The way of Jesus: Run towards that which breaks your heart. Go towards the pain.
Pain is the home of transformation. It is only in that which will break you, that you will find true life.
One of my favorite children’s books says it best… the book is about going on a bear hunt and all the things the family faces on their journey to find a bear…
“We’re going on a bear hunt, we’re going to catch a big one, what a beautiful day, we’re not scared….
And then they get to tall, scary grass and a deep cold river and thick oozing mud and a big dark forest and a swirling whirling snowstorm and then a narrow gloomy cave… all which stands in the way of them and the bear….
And so their motto through each obstacle becomes “Can’t go over it, can’t go under it, can’t go around it… we’ve got to go through it.”
Maybe we need to adopt that motto this morning.

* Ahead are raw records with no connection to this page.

DFT results

compound, space group, functional, remark, result
MnAl2Te4, P-42m, r2SCAN+rVV10, -, max. atomic moment 4.35 μB; volume magnetization μ_0M 0.00 T; energy change from FM to the most stable non-FM ordering -11 meV per magnetic atom
Ce-Ni-Hg compound CeNi4Hg, "F-43m, #216", r2SCAN, the magnetic order is undecided, max. atomic moment 0.10 μB; volume magnetization μ_0M 0.02 T; Fermi-level spin polarization magnitude 12 %; energy change from FM to the most stable non-FM ordering 0.0 meV per magnetic atom
CeNiBi, F-43m, r2SCAN, the magnetic order is undecided, max. atomic moment 0.93 μB; volume magnetization μ_0M 0.16 T; Fermi-level spin polarization magnitude 63 %; energy change from FM to the most stable non-FM ordering 1 meV per magnetic atom
Li-La-Mg compound Li12LaMg16, "I-43m, #217", r2SCAN, -, max. atomic moment 0.46 μB; volume magnetization μ_0M 0.00 T; Fermi-level spin polarization magnitude 0.0 %; energy change from FM to the most stable non-FM ordering -24.3 meV per magnetic atom
Ca2Sc3Ge2Si2, "P21/c, #14", PBE, -, max. atomic moment 0.16 μB; volume magnetization μ_0M 0.04 T; Fermi-level spin polarization magnitude 8 %; energy change from FM to the most stable non-FM ordering 7 meV per magnetic atom
Y2MgCoO6 (yttrium magnesium cobalt oxide), "P21/c, #14", r2SCAN+U, -, max. atomic moment 0.98 μB; volume magnetization μ_0M 0.00 T; energy change from FM to the most stable non-FM ordering -1 meV per magnetic atom
Nb2CoB2H, "P4/mbm, #127", r2SCAN, -, max. atomic moment 1.00 μB; volume magnetization μ_0M 0.00 T; Fermi-level spin polarization magnitude 0.0 %; energy change from FM to the most stable non-FM ordering -2 meV per magnetic atom
manganese uranate, "R-3m, #166", r2SCAN+U, -, max. atomic moment 4.29 μB; volume magnetization μ_0M 0.00 T; energy change from FM to the most stable non-FM ordering -3 meV per magnetic atom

{"formula": "CsTaI3", "sg": "P63/mmc", "xc": "DFT-r2SCAN", "enthalpy of formation [eV atom⁻¹]": -0.9}
{"formula": "hexagonal Br3 H1 Sn1", "sg": "P6_3", "xc": "DFT (LDA)", "calculated direct band gap [eV]": 2.982}
{"formula": "tetragonal Ti4 W5", "sg": "I4/mmm", "xc": "MACE-MPA-0 (machine-learned potential)", "C44 [GPa]": 52.52, "Poisson's ratio (Voigt–Reuss–Hill average)": 0.353, "isotropic aggregate VP [km s⁻¹]": 4.746, "polycrystalline transverse sound velocity [km s⁻¹]": 2.263, "θD^el [K]": 298.6}
{"formula": "orthorhombic Ag3 Gd1 In3 Y2", "sg": "Amm2", "case": "under biaxial strain of -0.5% in the (001) plane", "xc": "DFT-r2SCAN", "electronic density of states near the Fermi level (within about 0.2 eV) [states/eV per atom]": 0.400, "degree of spin polarisation around EF [%]": -6.69, "largest atomic spin magnetic moment [Bohr magnetons]": 6.872}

DFT results

Formula  Symmetry  Case  Method  Result
(001)-oriented gamma-TiCu surface  -  Cu-terminated, with Ti beneath  DFT-r2SCAN  outer atoms move out from slab middle (Cu) 0.04 Å
(110)-oriented A15 Mo3Ge surface  -  terminated by a half-occupied layer of Ge, with Mo beneath  DFT-r2SCAN  outer atoms move out from slab middle (Ge) -0.12 Å
(11-20)-oriented CaCo2F6 surface  P-31m, trigonal  terminated by 2 F, with F beneath  r²SCAN+U  outer atoms move out from slab middle (F) -0.11 Å
CsAl(NH2)4  P4/n  (001) surface, ending in 4 H over Cs  r²SCAN+rVV10  outer atoms move out from slab middle (H) -0.03 Å
(01-12)-oriented Zr2NiAl3 surface  R-3m, rhombohedral  terminated by a half-occupied layer of Al, with Zr beneath  DFT-r2SCAN  outer atoms move out from slab middle (Al) -0.12 Å
Zr5AlPb2  I4/mcm  (101) surface, ending in Zr over Pb  DFT-r2SCAN  outer atoms move out from slab middle (Zr) -0.34 Å
(40-1)-oriented Ta2PdS6 surface  C2/m, monoclinic  S-terminated, with S, Ta, S and Pd beneath  r²SCAN+rVV10  outer atoms move out from slab middle (S) -0.66 Å
(100)-oriented LiBa2ReN4 surface  P21/m, monoclinic  terminated by 2 N, with Ba beneath  DFT-r2SCAN  outer atoms move out from slab middle (N) -0.16 Å
Ca2PO3N  Pnma  (100) surface, ending in CaN over half a plane of O, P and Ca  DFT-r2SCAN  outer atoms move out from slab middle (Ca) 0.03 Å; outer atoms move out from slab middle (N) -0.26 Å
(10-1)-oriented PdAuSe4 surface  P2/m, monoclinic  terminated by a half-occupied layer of Pd, with Se beneath  DFT-r2SCAN  outer atoms move out from slab middle (Pd) -2.33 Å
BaIn2As2  P2/m  (10-1) surface, ending in In over In and In  r²SCAN+rVV10  outer atoms move out from slab middle (In) 0.17 Å
(001)-oriented Sc2RuAg3 surface  P4/mmm, tetragonal  terminated by a half-occupied layer of Ag, with Ag and Sc beneath  DFT-r2SCAN  outer atoms move out from slab middle (Ag) -0.30 Å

So what is calling out to you in the nighttime? What is just waiting for you to wrestle with? Where is that place you need to have your reckoning? What have you been hiding in your life? What are you running from?
Because church, walking towards that which breaks your heart, stopping your running and turning and facing it head first, meeting your wrestler in the middle of the night…. It’s there we will find life.
Can’t go over it…. Can’t go under it… can’t go around it… Must go through it.
May we have the strength of Jacob to face our nighttime wresting match.. to go through it…. To cling for a blessing… and there to find God… To walk away limping but blessed… Having become victorious by being defeated.